L¹ `FGM` is wrong + extend to all p >= 1

Closed this issue · 5 comments

Hello,

I'm not sure, but I think the FGM extension to $L¹$ norm is not correct.

From what I can read here, it seems to me that the current version implements (essentially)
$$\text{noise direction}=\frac{\nabla}{\Vert\nabla\Vert_1}$$
when
$$\text{noise direction}=(0, \dots, 0, \text{sign}(a_i), 0, \dots, 0),\quad(i=\text{argmax}_j\vert\nabla_j\vert)$$
gives a higher inner product $\langle\nabla,\text{noise direction}\rangle$ for the same $L¹$ budget.

Indeed, in both cases $\Vert\text{noise direction}\Vert_1=1$ while the first and second options respectively give $\Vert\nabla\Vert_2/\Vert\nabla\Vert_1$ and $\Vert\nabla\Vert_{\infty}$. The latter is of course bigger due to Hölder's inequality.


Edit: See here for generalization to all $p\in[1, +\infty]$.

Hi @ego-thales Thank you for this comment. Without deciding on the correctness yet, how did you notice this issue? Have you already checked which version the literature on FGM is using?

Thanks for your answer,

I've stumbled upon this because while reading FGSM paper (the reference for implementation), I thought about generalizing to $L^p$ norms. Then I saw that this repo implemented $L¹$ and $L^2$ extensions specifically, so I went and checked out the code (since there is no cited source regarding the maths used) and noticed this (apparently) suboptimal implementation.

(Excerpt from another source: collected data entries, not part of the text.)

DFT results

| crystal | space group | theory | remark | calculated E$_{g}$ [eV] |
|---|---|---|---|---|
| trigonal sodium calcium plutonium bromide NaCaPuBr$_{6}$ | P$\bar{3}$1c | hybrid DFT (HSE06) | - | 3.46 |
| monoclinic VW$_{4}$Al intermetallic | C2/m | DFT (r2SCAN) | - | 0.00 |
| tetragonal Ag$_{5}$(BF$_{4}$)F$_{4}$ | I$\bar{4}$ | hybrid DFT (HSE06) | - | 2.52 |
| K3AcPu2O9 | P3m1 | DFT (r2SCAN) | - | 0.97 |
| orthorhombic cesium vanadium sulfide CsV$_{2}$S$_{3}$ | Cmcm | hybrid DFT (HSE06) | - | 0.61 |
| monoclinic Na$_{3}$NpGe$_{2}$Se$_{6}$ | C2/m | hybrid DFT (HSE06) | - | 0.00 |
| tetragonal Ba$_{2}$ScO$_{3}$Br | P4/nmm | hybrid DFT (HSE06) | - | 5.00 |
| trigonal cesium neodymium terbium sulfide Cs$_{2}$NdTbS$_{4}$ | P$\bar{3}$m1 | r2SCAN+rVV10 | 4f levels left out | 2.45 |
| SrLaCu2AmO6 | I4mm | hybrid DFT (HSE06) | - | 2.28 |
| monoclinic C$_{4}$H$_{4}$Cl$_{6}$Ga$_{2}$N$_{2}$ | P2$_{1}$/c | hybrid DFT (HSE06) | - | 4.05 |
| triclinic C$_{15}$H$_{22}$O$_{3}$ | P1 | hybrid DFT (HSE06) | - | 4.88 |
| monoclinic potassium praseodymium neodymium sulfide K$_{3}$PrNd$_{2}$S$_{6}$ | C2/m | hybrid DFT (HSE06) | 4f levels left out | 3.12 |
| orthorhombic K$_{2}$PbCl$_{4}$ (potassium tetrachloroplumbate(II)) | Pbam | hybrid DFT (HSE06) | - | 4.25 |
| tetragonal Ba$_{2}$LaCr$_{2}$TaO$_{8}$ | P4/mmm | r2SCAN+U | - | 0.34 |
| orthorhombic Sc$_{4}$P$_{3}$Se | Cmmm | DFT (r2SCAN) | - | 0.00 |
| MgHgBr2 | R-3m | r2SCAN+rVV10 | - | 2.42 |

Actually, now that I think about it, I don't see any reason why this attack is not generalized to any $L^p$ noise.

Let $p\in[1, +\infty]$ and $q$ such that $\frac{1}{p}+\frac{1}{q}=1$ (some abuse of notations will occur when $p=1$ or $p=+\infty$). With

$$\text{noise direction}:=\left(\frac{\vert\nabla\vert}{\Vert\nabla\Vert_q}\right)^{q/p}\text{sign}(\nabla),$$
one gets:

  • $\Vert\text{noise direction}\Vert_p=1$,
  • $\langle \nabla, \text{noise direction}\rangle=\Vert\nabla\Vert_q$ (I skip the quick computation, but mainly because $\frac{q}{p}+1=q$), which is the equality case of Hölder's inequality and as such, optimal.

As such, it would be a nice addition to entirely generalize FGM to all $p\geq 1$.

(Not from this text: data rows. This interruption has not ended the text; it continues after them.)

Formula	Space group	System	Method	Result
kyawthuite (BiSbO4)	-	-1% (001) biaxial strain	DFT (PBEsol)	maximum first-shell Bi–neighbour separation r_max 2.310 Å; relative change in the (001) interplanar spacing 1.122 %
BiMnS3	C2/m	+2.25% (010) biaxial strain	rev-vdW-DF2	maximum first-shell Bi–neighbour separation r_max 2.800 Å; relative change in the (010) interplanar spacing -1.724 %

Q: What does MACE-MPA-0 (machine-learned potential) give for Co3Ni3GeSi2 in Pm, No. 6?
A: The volume is 11.5 Å³ per atom.

Q: What does WC give for Bi2O2Te in I4/mmm, No. 139?
A: The volume is 19.9 Å³ per atom.

Q: What does r2SCAN+D3(BJ) give for InSbCl3I3 in P3, No. 143 (remark: doubtful)?
A: The hole mass (harmonic mean over directions) is 1.984 m_e.

Task: estimate the DFT-HSE06 result for a sheet of HfSnTe4 (remark: doubtful: this k-mesh is coarse for a metal).
Answer: work function 5.37 eV

Q: What does optB88-vdW give for ScInGaN3 in Imm2, No. 44 (-2.4% isotropic strain within the (001) plane)?
A: The energy relative to the unstrained cell is 8.123 meV/atom and the mean in-plane stress, positive in tension is -3.925 GPa.

Task: estimate the PET-OMat-S (machine-learned potential) result for gamma''-FeN ([110] axis strained uniaxially by +1.6%).
Answer: energy relative to the unstrained cell 1.160 meV/atom and uniaxial stress, positive in tension 2.664 GPa

Task: estimate the GFN1-xTB (tight binding) result for ordered Sn0.125Si0.875 in P-43m, No. 215 (in the GeSi7 lattice).
Answer: shear modulus (Hill average) 38.04 GPa, Young's modulus (Hill average) 101.3 GPa, elastic constant C11 138.3 GPa, elastic constant C12 80.86 GPa, elastic constant C44 45.89 GPa and Poisson's ratio (Hill average) 0.331

Task: estimate the DFT-HSE06 result for LiCaSb in P4/nmm (+2% biaxial strain in the (001) plane).
Answer: calculated smallest direct gap 1.531 eV

Q: What does DFT-r2SCAN give for a two-dimensional crystal of CuZn2I6 (in the CuNi2I6 lattice)?
A: The electron affinity is 5.69 eV.

Task: estimate the DFT-PBE result for HfTi2V2N5 in R3m (+0.8% biaxial strain in the (0001) plane).
Answer: lattice constant a 3.048 Å, lattice constant c 36.42 Å, density 7.585 g/cm³, mean distance to the nearest neighbour 2.126 Å, shortest distance from V to its first shell of neighbours 2.091 Å and longest distance from V to its first shell of neighbours 2.117 Å

Task: estimate the DFT-PBE result for ordered ZnSn0.5Ge0.5O3 in R3, No. 146.
Answer: formation energy -1.41 eV per atom

Task: estimate the PET-OMAD-S (machine-learned potential) result for NiCu3 in Pm-3m, No. 221 (remark: without LO-TO splitting).
Answer: highest zone-center phonon frequency 267 cm⁻¹

Q: What does GFN1-xTB (tight binding) give for Ti3CN2 in P-3m1 (+0.5% biaxial strain in the (0001) plane) (remark: without LO-TO splitting)?
A: The highest zone-center phonon frequency is 494 cm⁻¹.

Task: estimate the DFT-PBEsol result for K2SbNbO6 in Pmm2, No. 25 (remark: doubtful).
Answer: hole mass (harmonic mean over directions) 1.177 m_e

Q: What does PBE+U give for V2MnCoSb2 in R3m, No. 160?
A: The calculated smallest direct gap is 0.667 eV.

Task: estimate the HSE06@PBE result for Na2PtO2 in Immm.
Answer: calculated band gap 3.12 eV

Q: What does PET-OMAD-S (machine-learned potential) give for PtPd2NiGe4 in Pm?
A: The volume is 15.3 Å³ per atom.

Q: What does DFT-r2SCAN give for ordered W0.5Mo0.5O3 in Cmm2, No. 35 ([001] axis strained uniaxially by -1.5%)?
A: The volume is 14.0 Å³ per atom.

Q: What does DFT-r2SCAN give for NaHgVO4 in Cmcm, No. 63?
A: The net magnetic moment is 0.00 μB per atom.

Q: What does DFT-PBEsol give for Sr2FeCuO6 in Fm-3m, No. 225?
A: The net magnetic moment is 0.35 μB per atom.

Task: estimate the DFT-PBE result for Ga4Al3P7 in R3m, No. 160 (-1% isotropic strain within the (0001) plane).
Answer: volume 20.5 Å³ per atom

Q: What does DFT-PBEsol give for Cs4GaVAs4 in I222, No. 23 (-1.2% isotropic strain within the (010) plane)?
A: The calculated band gap is 0.00 eV.

Q: What does DFT-PBE give for Ba3Al2Si2 in Immm, No. 71?
A: The volume is 31.6 Å³ per atom.
Experiment gives it a volume of 29.86 Å³/atom (diffraction).

Task: estimate the PW91 result for hcp Lu.
Answer: calculated band gap 0.00 eV
Experimentally, it has a band gap of 0 eV (a metal, no gap).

Hi @ego-thales Thank you very much for the explanation and pull request! Let me take a closer look at the required changes. Related to this issue in FGSM, what do you think about the perturbation per iteration and overall perturbation calculation for p=1 in the Projected Gradient Descent attacks in art.attacks.evasion.projected_gradient_descent.*?

I'm not entirely sure but it looks to me after a quick glance that PGD was implemented as a subs class of FGSM and inherits its loss from it.